▶ _Study text_:

2. Going Concern Uncertainty

Since inception, the Company has incurred cumulative operating losses and negative cash flows from operations and expects that this will continue for the foreseeable future. As of September 30, 2023, the Company has $17.8 million in cash and cash equivalents, and restricted cash, a significant portion of which is required to fund its current liabilities and other contractual obligations.

The Company’s ability to continue as a going concern is dependent upon its ability to raise additional capital and there can be no assurance that such capital will be available in sufficient amounts or on terms acceptable to the Company. This raises substantial doubt about the Company’s ability to continue as a going concern within one year after the date that the accompanying condensed consolidated financial statements are issued. The accompanying condensed consolidated financial statements have been prepared on a going concern basis, which contemplates the realization of assets and the satisfaction of liabilities in the normal course of business and do not include any adjustments that might result from the outcome of this uncertainty.

3. Basis of presentation

The unaudited interim condensed consolidated financial statements include the accounts of AquaBounty Technologies, Inc. and its wholly owned direct subsidiaries. All intercompany transactions and balances have been eliminated upon consolidation.

▶ _About this exercise_:
Using the notes on going concern uncertainty and basis of presentation, answer the following:
(a) What amount of cash and cash equivalents, and restricted cash, does the Company have as of September 30, 2023?
(b) Upon what does the Company's ability to continue as a going concern depend?
(c) What has been eliminated upon consolidation?

▶ _Stored data_:
Se 2.145 11.225 8.423
Se 8.625 11.231 8.415
Se 5.558 13.153 8.438
Se 5.371 5.607 8.461
Se 8.65 15.171 8.474
Se 0.942 5.721 11.414
Se 7.519 9.314 11.445
Se 1.127 2.013 11.54
Se 1.261 9.472 11.553
Se 4.477 3.653 11.658
Se 7.372 5.563 11.666
Se 4.236 7.665 11.651
Se 7.511 13.309 11.719
Se 4.256 11.176 11.752
Ge 3.22 5.588 12.187
Ge 9.651 5.681 12.191
Ge 6.534 11.269 12.448
Ge 9.642 9.466 12.553
Mg 0.067 7.724 13.105
Mg 6.423 7.509 13.323
Ge 3.22 9.429 13.312

Se in place of one Mg atom (Ge15Mg5Se37Sn3, charge +2), loosely relaxed in r2SCAN+rVV10:
60
Lattice="9.7559 5.6326 0 0 11.2651 0 0 0 13.3419" pbc="T T T"
Ge 6.569 3.798 0.008
Mg 6.502 7.504 0.009
Ge 3.291 5.636 1.212
Ge 9.748 5.674 1.161
Ge 6.5 11.232 1.182
Se 2.028 3.671 1.715
Se 5.602 5.495 1.714
Se 2.151 7.663 1.704
Se 8.668 7.706 1.684
Se 5.239 9.308 1.694
Se 2.341 11.144 1.687
Se 8.81 11.162 1.716
Se 5.41 13.309 1.71
Se 8.535 14.97 1.704
Se 0.97 1.881 4.895
Se 4.383 3.861 4.916
Se 1.183 5.551 4.865
Se 7.678 5.563 4.916
Se 4.239 7.512 4.909
Se 1.135 9.511 4.897
Se 7.629 9.497 4.932
Se 4.422 11.177 4.9
Se 7.467 13.148 4.868
Ge 0 7.51 5.438
Ge 6.508 7.51 5.529
Ge 3.249 13.136 5.484
Sn 0.001 0.008 6.673
Mg 0.013 3.758 6.67
Sn 3.253 5.64 6.666
Mg 3.262 9.389 6.674
Sn 6.5 11.277 6.67
Mg 6.516 15.023 6.669
Ge 0.005 7.52 7.812
Ge 3.258 1.899 7.851
Ge 6.515 7.522 7.905
Se 2.113 3.871 8.441
Se 2.281 7.476 8.422
Se 2.109 11.189 8.428
Se 8.607 11.188 8.415
Se 5.543 13.119 8.435
Se 8.63 15.122 8.429
Se 5.352 5.541 8.451
Se 8.806 7.478 8.47
Se 5.365 9.503 8.468
Se 1.094 2.03 11.618
Se 0.92 5.534 11.642
Se 7.449 5.56 11.633
Se 4.312 7.647 11.636
Se 1.279 9.274 11.63
Se 7.731 9.303 11.616
Se 4.19 11.179 11.615
Se 7.557 13.339 11.642
Se 4.527 3.65 11.654
Ge 0.02 11.218 12.122
Ge 6.528 11.275 12.146
Ge 3.215 5.611 12.173
Ge 3.243 9.308 13.334
Ge 9.687 9.421 13.33
Se 3.282 13.123 13.339
Mg 9.753 13.136 13.332

Se in place of one Mg atom (Ge15Mg5Se37Sn3, charge -2), loosely relaxed in r2SCAN+rVV10:
60
Lattice="9.7559 5.6326 0 0 11.2651 0 0 0 13.3419" pbc="T T T"
Ge 6.54 3.789 0.001
Mg 6.499 7.509 0.025
Ge 3.236 9.354 0.013
Se 3.305 13.124 0.001
Ge 3.297 5.649 1.199
Ge 9.735 5.679 1.191
Ge 6.526 11.223 1.174
Se 2.09 7.613 1.725
Se 8.59 7.638 1.748
Se 5.358 13.228 1.748
Se 8.624 14.95 1.73
Se 2.17 3.663 1.786
Se 5.558 5.627 1.777
Se 5.36 9.294 1.766
Se 2.285 11.296 1.784
Se 8.797 11.269 1.768
Se 0.966 1.88 4.895
Se 4.397 3.843 4.914
Se 1.169 5.539 4.875
Se 7.661 5.542 4.909
Se 4.232 7.514 4.895
Se 1.148 9.485 4.904
Se 7.657 9.472 4.921
Se 4.41 11.17 4.893
Se 7.465 13.151 4.873
Ge 6.504 7.501 5.505
Ge 3.247 13.13 5.483
Ge 9.75 13.131 5.451
Mg 0.007 3.752 6.673
Sn 3.251 5.638 6.662
Sn 9.748 5.627 6.666
Mg 3.259 9.382 6.668
Sn 6.506 11.263 6.66
Mg 6.507 15.012 6.675
Ge 0.002 7.521 7.826
Ge 3.251 1.889 7.851
Ge 6.508 7.516 7.88
Se 2.097 3.857 8.434
Se 5.352 5.537 8.44
Se 2.279 7.492 8.427
Se 5.351 9.488 8.444
Se 2.103 11.179 8.426
Se 8.616 11.181 8.418
Se 5.53 13.111 8.443
Se 8.604 15.113 8.428
Se 8.794 7.477 8.456
Se 7.644 13.225 11.55
Se 1.19 1.927 11.561
Se 4.417 3.672 11.557
Se 7.477 5.642 11.622
Se 0.949 5.655 11.592
Se 4.37 7.616 11.623
Se 1.167 9.275 11.583
Se 7.644 9.261 11.57
Se 4.232 11.276 11.583
Ge 6.547 11.261 12.139
Ge 3.214 5.64 12.16
Ge 0.017 11.229 12.15
Ge 9.733 9.403 13.335
Mg 9.74 13.142 13.317

Se in place of one Mg atom (Ge15Mg5Se37Sn3, charge +1, atomic moments summing to 0.7 μB), loosely relaxed in r2SCAN+rVV10:
60
Lattice="9.7559 5.6326 0 0 11.2651 0 0 0 13.3419" pbc="T T T"
Mg 6.525 7.52 0.013
Ge 9.691 9.425 0.01
Ge 6.549 15.038 0.033
Ge 3.297 5.635 1.217
Ge 9.724 5.672 1.16
Ge 6.501 11.252 1.182
Se 5.609 5.518 1.715
Se 2.158 7.672 1.682
Se 8.635 7.659 1.735
Se 5.248 9.319 1.686
Se 2.327 11.167 1.659
Se 5.406 13.319 1.719
Se 8.543 14.941 1.698
Se 2.076 3.691 1.797
Se 8.791 11.201 1.751
Se 0.971 1.888 4.893
Se 4.393 3.862 4.924
Se 1.183 5.549 4.866
Se 7.68 5.558 4.92
Se 4.244 7.513 4.902
Se 1.133 9.51 4.897
Se 7.64 9.5 4.928
Se 4.425 11.186 4.898
Se 7.47 13.154 4.887
Ge 0.004 7.509 5.445
Ge 6.514 7.513 5.519
Ge 3.25 13.14 5.485
Sn 0.005 0.011 6.671
Mg 0.017 3.76 6.671
Sn 3.257 5.645 6.662
Mg 3.266 9.391 6.661
Sn 6.506 11.276 6.67
Mg 6.519 15.025 6.679
Ge 0.014 7.524 7.819
Ge 3.256 1.896 7.851
Ge 6.517 7.528 7.893
Se 2.117 3.872 8.438
Se 5.355 5.547 8.443
Se 2.293 7.487 8.416
Se 2.11 11.181 8.421
Se 8.615 11.191 8.417
Se 5.539 13.116 8.439
Se 8.633 15.125 8.431
Se 8.806 7.481 8.465
Se 5.361 9.505 8.452
Se 1.12 1.975 11.573
Se 7.444 5.546 11.65
Se 0.939 5.58 11.608
Se 4.343 7.636 11.636
Se 1.253 9.257 11.611
Se 7.711 9.291 11.597
Se 4.195 11.151 11.584
Se 4.504 3.648 11.674
Se 7.547 13.322 11.658
Ge 0.022 11.205 12.122
Ge 6.514 11.25 12.147
Ge 3.205 5.621 12.177
Se 3.196 1.878 13.337
Ge 3.253 9.319 13.292
Mg 9.751 13.108 13.329

Se in place of one Mg atom (Ge15Mg5Se37Sn3, charge -1, atomic moments summing to 0.7 μB), loosely relaxed in r2SCAN+rVV10:
60
Lattice="9.7559 5.6326 0 0 11.2651 0 0 0 13.3419" pbc="T T T"
Mg 6.474 7.527 0.025
Ge 3.223 9.323 0.016
Ge 9.741 9.407 0.025
Se 3.317 13.061 0.005
Ge 3.28 5.644 1.185
Ge 9.739 5.683 1.187
Ge 6.524 11.21 1.191
Se 5.567 5.575 1.728
Se 2.09 7.606 1.73
Se 8.607 7.669 1.726
Se 8.819 11.246 1.74
Se 5.367 13.251 1.698
Se 8.574 14.962 1.695
Se 2.111 3.675 1.773
Se 5.354 9.298 1.791
Se 2.28 11.267 1.799
Se 0.966 1.88 4.904
Se 4.386 3.851 4.909
Se 1.173 5.535 4.879
Se 7.666 5.547 4.904
Se 4.235 7.511 4.9
Se 1.137 9.491 4.907
Se 7.655 9.484 4.934
Se 4.416 11.171 4.899
Se 7.467 13.145 4.872
Ge 6.508 7.505 5.509
Ge 3.249 13.132 5.485
Ge 9.753 13.127 5.451
Mg 0.01 3.75 6.681
Sn 3.248 5.637 6.663
Sn 9.748 5.631 6.668
Mg 3.26 9.38 6.672
Sn 6.506 11.265 6.664
Mg 6.508 15.014 6.663
Ge 0.002 7.519 7.825
Ge 3.252 1.887 7.852
Ge 6.512 7.517 7.882
Se 2.105 3.858 8.441
Se 5.352 5.534 8.427
Se 2.277 7.48 8.431
Se 2.105 11.175 8.427
Se 8.612 11.18 8.418
Se 5.536 13.109 8.434
Se 8.607 15.117 8.421
Se 8.797 7.471 8.464
Se 5.358 9.492 8.453
Se 1.146 1.97 11.605
Se 4.476 3.685 11.552
Se 0.942 5.598 11.625
Se 7.461 5.638 11.627
Se 4.356 7.614 11.601
Se 1.172 9.278 11.563
Se 7.695 9.284 11.616
Se 4.234 11.285 11.595
Se 7.627 13.268 11.582
Ge 3.233 5.628 12.146
Ge 0.017 11.22 12.149
Ge 6.551 11.277 12.158
Ge 6.539 3.819 13.296
Mg 0.006 7.527 13.307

▶ _Answer space_:
(a) $17.8 million.
(b) Its ability to raise additional capital.
(c) All intercompany transactions and balances.